The difference between a wire transfer and a check comes down to precious time. With a wire, the funds are instantly moved. A check, by contrast, has to make its way through the United States Postal Service -- which can take days -- and is only then deposited and cleared (which takes yet more time).
For some MF Global customers, those last few days made a terrible difference. Once the firm filed for bankruptcy on Oct. 31, the mailed checks started getting rejected. The cause of rejection: Insufficient Funds.
MF Global clients who withdrew funds in late October would likely have gotten their money, had payment been made by wire. Instead, the checks turned to rubber even as Uncle Sam delivered them.
Some futures traders have reportedly lost millions. Many hedging clients of MF Global, like Midwestern grain farmers and cattle ranchers, have also been left high and dry. That old saying, "the check is in the mail," turned out to be a destroyer of fortunes.
Why is this alarming, besides the huge reach of MF Global in the futures clearing business? Because Wall Street's complex network of trading transactions is built on trust. Markets can be rough, but the underling network is solid.
Or at least, that's the way it is supposed to be. Trust is the only way multimillion-dollar deals can be done on the strength of a phone call (or an electronic transaction). You have to know your counterparty is good for it.
That is why banks and brokerages run on confidence. An investment house can handle messy, high volume financial transactions -- because the stability of the house is trusted. As soon as talk catches hold that a major player is insolvent, or even just cash strapped, the spiral begins. Confidence itself is the asset to protect no matter what.
The MF Global story is troubling because, now, another layer of trust has been evaporated.
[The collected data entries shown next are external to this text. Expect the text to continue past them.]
{"formula": "Co4CuGa5(110) slab", "sg": "P4/mmm", "case": "8.0 Å film", "xc": "HSE06", "magnetic moment per atom [μ_B/atom]": 0.6}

DFT results

RPBE run on orthorhombic Al₂GaAs₃ (#44), (010) slab, 12.2 Å thick finished: ionization potential = 5.0 eV
r2SCAN+D3(BJ) run on ordered BiSbSe₀.₅Te₂.₅, free-standing 2D crystal (remark: doubtful) finished: ionization potential = 5.3 eV
GGA-PBEsol run on rhombohedral ordered CdS₀.₅Se₀.₅ (#160), (11-20) slab, 8.6 Å thick finished: ionization potential = 5.8 eV
r2SCAN+D4 run on CdHgSe2 (P3m1), (11-20) surface, 6.6 Å film finished: ionization potential = 6.0 eV
WC run on rhombohedral ordered In₀.₅Ga₀.₅P₀.₅As₀.₅ (#160), (11-20) slab, 8.1 Å thick finished: ionization potential = 5.0 eV
PBEsol+D3 run on rhombohedral ordered GaTe₀.₅Se₀.₅ (#160), free-standing 2D crystal, 1 layer thick (remark: doubtful) finished: ionization potential = 5.1 eV
PBE+D3 run on monoclinic BiSbTe₃ (#12), free-standing 2D crystal, 2 layers thick finished: ionization potential = 5.0 eV
HSE03 run on trigonal ordered Cd₀.₅Zn₀.₅O (#156), (11-20) slab, 10.1 Å thick finished: ionization potential = 6.5 eV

Horrified observers can see what happened to MF Global clients who did too little too late. Even though they acted prior to the bankruptcy -- days before even -- thanks to a slight delay, their money was gone.
So now traders and investors get to add "MF Global risk" onto the pile... the risk of having funds tied up in bankruptcy court when an institution suddenly fails.
As a result, rumors will spread faster. "Shoot first, ask questions later" will become even more of an established practice. This increases the odds of another 2008-style shock.
In other news, Nov. 5 was dubbed "Bank Transfer Day," as a result of unhappiness with the new Bank of America debit card fee.
B of A finally caved on the fee, but depositors are headed for the exits anyway. A reported 47,000 Texans have gone to credit unions as of Nov. 2. In North Carolina, the Charlotte Metro Federal Credit Union saw four times its normal weekend signup traffic. Credit union interest is ramping up nationwide.
The big banks are trying to play down the credit union movement. The switchers tend to have puny account sizes, the banks say, and were not that profitable to serve in the first place.
And yet, as with the "occupy" movement, there is a snowball building here. Both investors and depositors have their eyes open to the darker side of Wall Street... and are voting with their feet. As a result of this, we can expect more volatility and turbulence ahead.